Emmie doesn't know much about her family history other than there are secrets hidden from each new generation. But, with her daughter growing up and life moving away from her she decides it's time to investigate the world her grandfather left hidden for so long.

Legend Press were wonderful enough to include me in their blog tour for this publication, it was published 3rd May 2021 and is wonderfully charming. If you want to get your copy and support your local bookshops, use this link:

The other wonderful bloggers are on this graphic and you should definitely check out their reviews!

I was blown away by how much I enjoyed the format of this book, it is one of my favourite things when discovering a novel isn't just standard prose but incorporates different ways of telling a story. 'The Ash Museum' adds a sense of realism that is often missing in novels that travel between time periods to tell a character's story, by using report cards, letters, newspaper clippings, Smith creates the titular concept, a museum of information that encapsulates the reader and drops them in to the world of the Ash family.

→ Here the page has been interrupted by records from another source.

Simulation summary

Measurements on GaN (F-43m) find a band gap of 3.3 eV (cubic).
Task: estimate the G0W0 from r2SCAN result for zinc-blende GaN [F-43m] (start: r²SCAN).
Answer: smallest direct energy gap from single-shot GW with r²SCAN orbitals and eigenvalues 3.29 eV and E_g,dir − E_g (G0W0 on r2SCAN) 0.00 eV

Task: estimate the G0W0 from r2SCAN result for MoS2 [P63/mmc] (start: r²SCAN).
Answer: smallest direct energy gap from single-shot GW with r²SCAN orbitals and eigenvalues 2.21 eV and E_g,dir − E_g (G0W0 on r2SCAN) 1.05 eV

Q: What does G0W0 from r2SCAN give for BiAuO3 [Pbcm] (start: r²SCAN)?
A: The smallest direct energy gap from single-shot GW with r²SCAN orbitals and eigenvalues is 2.30 eV and the E_g,dir − E_g (G0W0 on r2SCAN) is 0.39 eV.

Task: estimate the G0W0 from r2SCAN result for ordered In0.5Al0.5Sb [I-42d] (start: r²SCAN).
Answer: smallest direct energy gap from single-shot GW with r²SCAN orbitals and eigenvalues 1.40 eV and E_g,dir − E_g (G0W0 on r2SCAN) 0.00 eV

Task: estimate the G0W0 from r2SCAN result for HfW2O8 [P-3m1] (start: r²SCAN).
Answer: smallest direct energy gap from single-shot GW with r²SCAN orbitals and eigenvalues 6.42 eV and E_g,dir − E_g (G0W0 on r2SCAN) 0.09 eV

Q: What does G0W0 from r2SCAN give for Mg2TeSe [P3m1] (start: r²SCAN)?
A: The smallest direct energy gap from single-shot GW with r²SCAN orbitals and eigenvalues is 3.55 eV and the E_g,dir − E_g (G0W0 on r2SCAN) is 0.00 eV.

In experiments on LiInTe2 (chalcopyrite, I-42d), the band gap is 1.46 eV.
Q: What does G0W0 from r2SCAN give for LiInTe2 [P-4m2]?
A: The smallest direct energy gap from single-shot GW with r²SCAN orbitals and eigenvalues is 2.13 eV and the E_g,dir − E_g (G0W0 on r2SCAN) is 0.00 eV.

Task: estimate the G0W0 from r2SCAN result for Ge2Se3 [Cmcm] (start: r²SCAN).
Answer: smallest direct energy gap from single-shot GW with r²SCAN orbitals and eigenvalues 2.07 eV and E_g,dir − E_g (G0W0 on r2SCAN) 0.20 eV

Q: What does G0W0 from r2SCAN give for Lu2ZrO5 [Cmc21] (start: r²SCAN)?
A: The smallest direct energy gap from single-shot GW with r²SCAN orbitals and eigenvalues is 6.54 eV and the E_g,dir − E_g (G0W0 on r2SCAN) is 0.00 eV.

Task: estimate the G0W0 from r2SCAN result for GeTe [P213] (start: r²SCAN).
Answer: smallest direct energy gap from single-shot GW with r²SCAN orbitals and eigenvalues 1.01 eV and E_g,dir − E_g (G0W0 on r2SCAN) 0.00 eV

Experiment gives Nd2Hf2O7 (Fd-3m) a band gap of 5.0 eV (single crystal, ultraviolet absorption).
Task: estimate the G0W0 from r2SCAN result for Nd2Hf2O7 [Fd-3m] (remark: 4f levels left out).
Answer: smallest direct energy gap from single-shot GW with r²SCAN orbitals and eigenvalues 6.07 eV and E_g,dir − E_g (G0W0 on r2SCAN) 0.03 eV

Q: What does G0W0 from r2SCAN give for Cs6Sn2O7 [P21/c] (start: r²SCAN)?
A: The smallest direct energy gap from single-shot GW with r²SCAN orbitals and eigenvalues is 4.85 eV and the E_g,dir − E_g (G0W0 on r2SCAN) is 0.00 eV.

Measurements on SiP (Cmc21) find a band gap of 1.71 eV.
Q: What does G0W0 from r2SCAN give for SiP [I4/m]?
A: The smallest direct energy gap from single-shot GW with r²SCAN orbitals and eigenvalues is 1.98 eV and the E_g,dir − E_g (G0W0 on r2SCAN) is 0.23 eV.

Experiment gives GaP (F-43m) a smallest direct gap of 2.78 eV (E0 end point of the alloy series).
Task: estimate the G0W0 from r2SCAN result for zinc-blende GaP [F-43m] (start: r²SCAN).
Answer: smallest direct energy gap from single-shot GW with r²SCAN orbitals and eigenvalues 2.92 eV and E_g,dir − E_g (G0W0 on r2SCAN) 0.50 eV

Q: What does G0W0 from r2SCAN give for Sn(NH3)ICl [P1] (start: r²SCAN)?
A: The smallest direct energy gap from single-shot GW with r²SCAN orbitals and eigenvalues is 4.44 eV and the E_g,dir − E_g (G0W0 on r2SCAN) is 0.00 eV.

Q: What does G0W0 from r2SCAN give for ZnAl4ON4 [R3m]?
A: The smallest direct energy gap from single-shot GW with r²SCAN orbitals and eigenvalues is 3.51 eV and the E_g,dir − E_g (G0W0 on r2SCAN) is 0.00 eV.

Task: estimate the G0W0 from r2SCAN result for Y4C3 [I-43d] (start: r²SCAN).
Answer: smallest direct energy gap from single-shot GW with r²SCAN orbitals and eigenvalues 1.02 eV and E_g,dir − E_g (G0W0 on r2SCAN) 0.00 eV

As measured, TaIrSn (F-43m) has a smallest direct gap of 2.4 eV (powder, diffuse reflectance).
Q: What does G0W0 from r2SCAN give for half-Heusler TaIrSn (start: r²SCAN)?
A: The smallest direct energy gap from single-shot GW with r²SCAN orbitals and eigenvalues is 2.13 eV and the E_g,dir − E_g (G0W0 on r2SCAN) is 0.86 eV.

Q: What does G0W0 from r2SCAN give for Rb4Re2O9 [P1] (start: r²SCAN)?
A: The smallest direct energy gap from single-shot GW with r²SCAN orbitals and eigenvalues is 5.29 eV and the E_g,dir − E_g (G0W0 on r2SCAN) is 0.00 eV.

Q: What does G0W0 from r2SCAN give for AlRhSe3 [R3m] (start: r²SCAN)?
A: The smallest direct energy gap from single-shot GW with r²SCAN orbitals and eigenvalues is 1.62 eV and the E_g,dir − E_g (G0W0 on r2SCAN) is 0.15 eV.

Experiment gives MgO (Fm-3m) a band gap of 7.8 eV (direct).
Q: What does G0W0 from r2SCAN give for B1 MgO (start: r²SCAN)?
A: The smallest direct energy gap from single-shot GW with r²SCAN orbitals and eigenvalues is 8.27 eV and the E_g,dir − E_g (G0W0 on r2SCAN) is 0.00 eV.

Q: What does G0W0 from r2SCAN give for AcAs [Fm-3m] (start: r²SCAN)?
A: The smallest direct energy gap from single-shot GW with r²SCAN orbitals and eigenvalues is 0.71 eV and the E_g,dir − E_g (G0W0 on r2SCAN) is 0.26 eV.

Initially, the characters felt a little flat, their lives were the focus of the novel but they didn't come across of having lives outside of the story itself, but, as the story progressed I fell in love with Emmie and her personality. As her life moved on I still enjoyed the references to her family and their lives but I wanted more and more of Emmie, her characterisation was perfect, following her from a child wondering why she was different to Sue Namely, to a grown woman who is finding herself in her own world, was the most charming story I've read in a long time.

Smith brings together the history of a seemingly average family to give us an extraordinary tale of discovering your heritage, family connections and the importance of staying true to your own journey.